Father Zdravko, the Orthodox Christian priest whose parish includes nine villages and hamlets in the area, agreed that the region is becoming deserted.
“In the past two years, I had 100 funerals, about 10 baptisms and only five or six marriages. It shows the speed at which this region is dying out,” he said.
And Serbia is not alone, many of the countries that made up the former Yugoslavia face the same problem.
Nearly 8 million out of the estimated 23.5 million people in the whole of the former Yugoslavia left the countryside for towns between 1950 and 2000, turning a once mainly farming region into an industrialized one, according to data released by the Serbian Chamber of Commerce.
BALKAN WARS
The 1990s Balkan wars that tore apart the former socialist federation just compounded the problem.
Ethnic strife spawned streams of refugees who headed to the new states drawn up along ethnic lines.

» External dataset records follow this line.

[HISS] Ba4AgAs (P2/m): electronic density of states near the Fermi level (within about 0.2 eV) = 0.689 states/eV per atom
[DFT-r2SCAN] RuSb2 (Pnnm), on the lattice of FeSb2 (remark: doubtful: the gap is so narrow that the bands may be crossed or inverted): computed band gap = 0.1 eV; vs measured: unstrained RuSb2 (marcasite, Pnnm): band gap = 0.29 eV (single crystal, electrical resistivity)
[DFT-r2SCAN] Sn3SiO8 (C2) (remark: doubtful): hole effective mass (harmonic mean over directions) = 6.204 mₑ
[SOGGA] HgCa2P2 (I4/mmm), on the lattice of Sr2HgP2: computed lowest direct bandgap = 1.085 eV
[HSEsol] GaCuLaCa (F-43m): electronic density of states near the Fermi level (within about 0.2 eV) = 0.556 states/eV per atom, mean Fermi velocity ⟨vF⟩ = 4.946 10⁵ m/s, Voigt–Reuss–Hill shear modulus = 27.41 GPa, isotropic Young's modulus in the Voigt–Reuss–Hill (VRH) scheme = 69.85 GPa, C11 = 76.20 GPa, C12 = 39.25 GPa
[r2SCAN+SOC] IrB (P63/mmc): electronic density of states near the Fermi level (within about 0.2 eV) = 0.147 states/eV per atom
[DFT-r2SCAN] Al3Te2Se (C2/m) (remark: doubtful: the cell and its end members may not have kept one structure): E_mix (ref. AlTe and AlSe, both Fm-3m) = 14.94 meV/atom
[MACE-MPA-0 (machine-learned potential)] ordered HgS0.6Se0.2Te0.2 (R3m), on the lattice of Cd5S3SeTe: lowest optical phonon frequency at Γ (imaginary shown as negative) = 15.77 1/cm
[DFT-r2SCAN] Au4SiP (R-3m): formation energy from the elements = 0.1 eV/atom
[SevenNet-0 (machine-learned potential)] Co2W (Fd-3m), on the lattice of TaCo2 (remark: without LO-TO splitting): highest Γ-point phonon frequency = 388 1/cm
[DFT-HSE06] LaSrNaBr6 (P3): lowest optical phonon frequency at Γ (imaginary shown as negative) = 52.53 1/cm
[DFT-r2SCAN] RhBa3O6 (C2/m) (remark: not the ground state): mean atomic volume = 17 Å³ per atom
[DFT (LDA)] TiZrHfMg3N6 (C2) (remark: doubtful: it includes the strain energy of another functional's geometry): formation energy from the elements = -1.7 eV/atom
[PET-OMat-S (machine-learned potential)] LuCaTeSe (R3m): mean atomic volume = 27 Å³ per atom
[DFT-HSE06] Zr2As (I4/mmm), at 8 GPa: mean atomic volume = 18 Å³ per atom
[DFT (LDA)] Cd2HgS2Te (Imm2): formation energy from the elements = -0.5 eV/atom
[DFT (LDA)] Ag4ScMg (F-43m) (remark: doubtful: it includes the strain energy of another functional's geometry): formation energy from the elements = -0.1 eV/atom
[DFT-r2SCAN] Hg3SeTe2 (Pmm2): formation energy from the elements = -0.2 eV/atom
[DFT (LDA)] SnIrZrLi (F-43m) (remark: without LO-TO splitting): highest Γ-point phonon frequency = 395 1/cm
[HISS+SOC] SrMg2InSn (I4mm): computed band gap = 0.0 eV
[PBEsol+SOC] V2Ni3 (I4/mmm), on the lattice of V2Pd3: electronic density of states near the Fermi level (within about 0.2 eV) = 1.327 states/eV per atom
[DFT-HSE06] Na2YScSe2S2 (P2/m): formation energy from the elements = -1.9 eV/atom
[HSEsol] Ir7V (Fm-3m): computed band gap = 0.0 eV
[HSE12s] Al3Cu (Pm-3n): computed band gap = 0.0 eV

Many of the refugees ended up in cities and towns that had the infrastructure to shelter them.
In Croatia, the rural population fell from 48.7 percent in 1991 to 44.4 percent in 2001. Montenegro suffered the same fate.
The only exception is Macedonia, where people chose to remain in the countryside as easier access to food there assured them a better quality of life, according to its Statistics bureau.
In neighboring Albania, once ruled with an iron fist by former Albanian dictator Enver Hoxha, many villages in the impoverished north and the south of the country were deserted after the end of communist rule in 1992.
Djura Stevanovic, of Serbia-based Institute for the Study of Villages, said authorities have done nothing to halt the exodus.
“There is no strategy to relaunch development of these regions, or at least to maintain it at the same level,” he said.
He estimated that about 50 villages disappear in Serbia every year.
“Fifteen years from now, 700 villages in Serbia will have disappeared,” he said.
IGNORING THE PROBLEM
Branislav Gulan of Serbia’s Chamber of Commerce said revitalizing the countryside required sustainable regional development and encouraging rural enterprise.
Despite all disadvantages, Ranko Bubaja remains close to Binici. He comes every day from the nearby town of Baljevac where he works to help his parents work their land.
His main gripe is that he cannot find a local woman to marry, explaining wistfully that young women want an urban life.
“This village might not be the most beautiful, but I like it. I was born here and I will stay here,” Bubaja said.